(What to do):
Decide whether each statement agrees with the forum post below on parsing escaped ASCII strings with boost spirit x3. For each, reply yes or no and quote the exact words of the post that decide it. 1. The expectation operator of the original was replaced by the sequence operator. 2. The parse returns true when the code is run. 3. The gcc version listed is 10.3.0.
START Source passage
1

Using boost spirit x3 to parse escaped ascii strings I came across this answer but am getting an expectation exception. I have changed the expectation operator in the original to the sequence operator to disable the exception in the code below. Running the code it parses the input and assigns the correct value to the attribute but returns false and is not consuming the input. Any ideas what I've done wrong here?

gcc version 10.3.0

boost 1.71

std = c++17

#include <boost/spirit/home/x3.hpp>
#include <string>
#include <iostream>


namespace x3 = boost::spirit::x3;
using namespace std::string_literals;

//changed expectation to sequence
auto const qstring = x3::lexeme['"' >> *(
             "\\n" >> x3::attr('\n')
           | "\\b" >> x3::attr('\b')
           | "\\f" >> x3::attr('\f')
           | "\\t" >> x3::attr('\t')
           | "\\v" >> x3::attr('\v')
           | "\\0" >> x3::attr('\0')
           | "\\r" >> x3::attr('\r')
           | "\\n" >> x3::attr('\n')
           | "\\"  >> x3::char_("\"\\")
           | "\\\"" >> x3::char_('"')
           | ~x3::char_('"')
END Source passage
START Data segment
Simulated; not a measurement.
{"step": "star-C4* → CCC* + C*", "abbreviations": {"star-C4": "three bare carbon atoms around a fourth, C4"}, "face": "θ-CuAl₂(001)", "about": "Part of a survey of atoms and small clusters of C, B, Si and P, some with N or O, which a precursor or co-reactant might leave in the thermal atomic layer deposition of CuAl2 on itself. The slab was cut from the crystal at rev-vdW-DF2's lattice (a = 6.044, c = 4.870 Å), and is 7.1 Å thick, with its lowest 55% of atoms held and Al outermost. In rev-vdW-DF2 it had the lowest surface energy of 29 endings of 9 low-index faces that aren't polar, each in its smallest cell, at chemical potentials midway between those of the film's equilibria with its two neighbouring solids. In rev-vdW-DF2's tests of this slab with Cl, CO and an adatom, a finer k-mesh than the energies' moved an energy of adsorption by up to 0.07 eV (5.8%), a wider cell (where the site was the same) by 0.02 eV (1.8%), and more held layers by 0.10 eV (8.0%), where the percentages are of those energies' mean size. The film is taken to be this form of the crystal, though it may grow in another, or be amorphous.", "method": "Plane-wave PAW DFT in our DFT code. rev-vdW-DF2 made the structures and vibrations, from starts that learned potentials proposed, and r²SCAN+rVV10, optB88-vdW and RPBE are single points on those structures. optB88-vdW is close kin to rev-vdW-DF2, so their agreement shows little, and RPBE has no dispersion, so it binds large fragments too weakly. A star marks what is adsorbed. Each fragment is alone in its cell on a clean face, where a film that grows is crowded and rough. Energies are electronic, with no zero-point energy unless they say so. The slab is Al64Cu24, with its lowest 48 atoms held, in a cell of 1.46 nm² by 22.5 Å, with a dipole correction. Its k-mesh is 3×3 for structures and 3×3 for energies, which are extrapolated from a Gaussian smearing of 0.2 eV. Each energy had a search for lower electronic states. rev-vdW-DF2's also tested for a magnet, and the other methods have spin only where it found one. Reactants and products are each at their lowest found, and apart, from runs that aren't among those timed here. Atoms count as bonded within 1.22 times the sum of their covalent radii plus 0.1 Å, and hollows of different stacking aren't told apart.", "search": "The learned potential PET-MAD began 18 scans and 40 guesses with the bonds half made, and refined the lowest, which it also tried at 24 other places. Another learned potential climbed from 32 copies of the lowest tops. DFT tried 3 of the lowest paths, and a lower one may exist. Moves between sites and conformers are taken to be faster than the step. One calculator jumped between all these structures, which is the likely cause of any warning on its trajectory's energy.", "known_errors": ["Against 15 barriers of small molecules on Ru, Rh, Ir and NiAl, derived from measurements (three are those of functionals that match molecular beams, one of them RPBE), the mean absolute error was 0.41 eV (46% of the mean size) in rev-vdW-DF2, 0.50 (55%) in r²SCAN+rVV10, 0.35 (39%) in optB88-vdW and 0.16 (18%) in RPBE. On average rev-vdW-DF2 put the 7 from the gas 0.56 eV (77%) too low, the 5 splittings on the surface 0.29 eV (31%) too low and the 3 recombinations 0.28 eV (22%) too high. In rev-vdW-DF2, 29 differences between them of over 0.2 eV (0.87 on average) were 58% off, and 86% had the right sign. So rev-vdW-DF2 missed our pass mark (0.2 eV and 25%, with differences under 50% off and 85% right in sign). RPBE met it. Trends between faces are barely tested. No measured case had a halogen, a precursor or a large ligand, or was on Mo or a silicide.", "No measured case had B, Si, P, a bare cluster or a C–C scission, and the error in an energy of formation grows with each atom.", "A random 162 steps were searched again on PET-MAD alone, about three times as hard and from another seed. In rev-vdW-DF2 its top was over 0.1 eV lower (about 14% of a typical barrier) in 24, and that much higher in 11. Only 10 of the lower ones were converged saddles that lead to the products, and those were at most 0.5 eV lower.", "As a test of the program alone, VASP made r²SCAN+rVV10 single points on the same structures for 83 steps of smaller fragments without spin. Its barriers differed from our DFT code's by a mean 0.003 eV (0.5% of their mean size), and by at most 0.01."], "outcome": "The top is a saddle that was converged on DFT's forces, with a negative curvature along its mode. DFT relaxations from its two sides gave the structures before and after it.", "top_above_the_reactants_eV": {"rev-vdW-DF2": 0.63, "r²SCAN+rVV10": 0.69, "optB88-vdW": 0.57, "RPBE": 0.61, "range": "0.12 eV, 19% of their mean size (0.12 eV without RPBE)"}, "reaction_energy_eV": {"rev-vdW-DF2": -0.96, "r²SCAN+rVV10": -1.02, "optB88-vdW": -1.08, "RPBE": -1.34, "range": "0.38 eV, 35% of their mean size (0.12 eV without RPBE)", "signs": "agree"}, "rates": {"about": "By transition-state theory, at kT/h over the highest in free energy of the top and the two sides, with no tunnelling, diffusion or count of equivalent paths. Where two fragments meet, a constant is per site, and is to be multiplied by both coverages. The adsorbate's atoms vibrate harmonically on a rigid slab, with imaginary modes and those under 50 cm⁻¹ raised to that, which understates the entropy of what is loosely bound.", "°C": [200, 300, 400], "forward": {"rev-vdW-DF2_zero_point_change_to_the_top_eV": -0.05, "rev-vdW-DF2_prefactor_over_the_top_at_300_°C_per_s": "1.0e+13", "log10_rate_constant_per_s": {"rev-vdW-DF2": [6.8, 7.9, 8.7], "r²SCAN+rVV10": [6.1, 7.4, 8.3], "optB88-vdW": [7.4, 8.4, 9.1], "RPBE": [7.0, 8.1, 8.9], "range": [1.3, 1.0, 0.8], "range_without_RPBE": [1.3, 1.0, 0.8]}}, "backward": {"rev-vdW-DF2_zero_point_change_to_the_top_eV": -0.05, "rev-vdW-DF2_prefactor_over_the_top_at_300_°C_per_s": "6.9e+12", "log10_rate_constant_per_s": {"rev-vdW-DF2": [-3.6, -0.7, 1.4], "r²SCAN+rVV10": [-4.8, -1.7, 0.5], "optB88-vdW": [-4.3, -1.3, 0.9], "RPBE": [-7.4, -3.8, -1.3], "range": [3.8, 3.1, 2.7], "range_without_RPBE": [1.2, 1.0, 0.9]}}}, "in_rev-vdW-DF2": {"apart": {"star-C4*": "C to 3 Al and 1 Cu; C to 2 Al and 1 Cu (×2); C to 3 Al", "C*": "C to 4 Al and 1 Cu", "CCC*": "C to 2 Al (×3)"}, "along_the_path": {"before": {"eV_against_the_top_on_the_structures_mesh": -0.62, "parting_C1–C2_Å": 1.5, "bonded": "C to 3 Al; C to 2 Al and 1 Cu (×2); C to 3 Al and 1 Cu"}, "top": {"eV_against_the_top_on_the_structures_mesh": 0.0, "parting_C1–C2_Å": 2.06, "bonded": "C to 3 Al (×2); C to 2 Al and 1 Cu (×2)"}, "after": {"eV_against_the_top_on_the_structures_mesh": -1.22, "parting_C1–C2_Å": 3.04, "bonded": "C to 3 Al and 1 Cu; C to 1 Al and 1 Cu; C to 3 Al; C to 2 Al and 1 Cu"}}, "at_the_top": {"bonds_to_the_slab_Å": {"C1–Al(s)": [1.94, 1.95, 1.98], "C2–Cu(s)": [2.25], "C2–Al(s)": [2.31, 2.48], "C3–Al(s)": [2.05, 2.07, 2.07], "C4–Al(s)": [1.96, 2.0], "C4–Cu(s)": [2.05]}, "own_bonds_Å": {"C2–C3": 1.39, "C2–C4": 1.39}, "bader_charge_e": -5.42, "bader_charges_e": {"C1": -2.17, "C2": -0.27, "C3": -1.61, "C4": -1.37}, "work_function_eV": {"clean": 4.06, "with_it": 4.27}, "d_band_centre_of_the_bonded_atoms_when_clean_eV": -3.8, "largest_move_of_a_slab_atom_Å": 1.59, "wavenumbers_cm-1": "339i 258 277 314 393 462 493 521 627 680 1018 1354", "structure_Å": "C1 0.00 0.00 1.16; C2 -0.08 2.05 0.94; C3 1.15 2.69 1.03; C4 -1.44 2.29 0.81; Al(s) 0.35 -1.56 0.05; Al(s) 1.79 0.74 1.30; Al(s) -1.84 0.36 0.51; Cu(s) -0.82 2.53 -1.13; Al(s) 0.51 4.54 0.33; Al(s) 2.81 3.06 -0.12; Al(s) -2.88 3.49 0.25"}}, "doubts": ["Some of these results are doubtful; see the notes after them."], "notes_on_the_results": {"doubts": ["star-C4* moves an atom of the slab by 1.47 Å, so it doesn't simply lie on the face as that was cut.", "CCC* moves an atom of the slab by 0.86 Å, so it doesn't simply lie on the face as that was cut.", "The top moves an atom of the slab by 1.59 Å, so it doesn't simply lie on the face as that was cut."]}, "run_times": ["a search for a fragment's poses with the learned potential PET-MAD (92 atoms): 596 s on 16 vCPUs (AMD EPYC).", "a search for a step's saddles with the learned potential PET-MAD (92 atoms): 599 s on 16 vCPUs (Intel Xeon).", "rev-vdW-DF2 search for a saddle and its ends in our DFT code, with the learned potential PET-MAD choosing the steps (92 atoms): 1,980 s on 16 vCPUs (Intel Xeon).", "rev-vdW-DF2 relaxation of a slab in our DFT code (88 atoms): 45 s on 16 vCPUs (AMD EPYC).", "rev-vdW-DF2 single point on a slab in our DFT code, with a search for lower electronic states, 3 runs (88 to 92 atoms): 23 to 532 s each on 16 vCPUs (AMD EPYC, Intel Xeon).", "r²SCAN+rVV10 single point on a slab in our DFT code, with a search for lower electronic states, 2 runs (88 to 92 atoms): 96 to 134 s each on 16 vCPUs (AMD EPYC).", "optB88-vdW single point on a slab in our DFT code, with a search for lower electronic states, 2 runs (88 to 92 atoms): 29 to 66 s each on 16 vCPUs (AMD EPYC, Intel Xeon).", "RPBE single point on a slab in our DFT code, with a search for lower electronic states, 2 runs (88 to 92 atoms): 28 to 42 s each on 16 vCPUs (AMD EPYC).", "searches for saddles and their ends with a learned potential, and not DFT (92 atoms): 10 s on one shared H100.", "rev-vdW-DF2 force constants of an adsorbate by finite differences in our DFT code (92 atoms): 783 s on 16 vCPUs (Intel Xeon)."]}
END Data segment
(Answer to the exercise):
1. Yes: "I have changed the expectation operator in the original to the sequence operator"
2. No: "returns false and is not consuming the input"
3. Yes: "gcc version 10.3.0"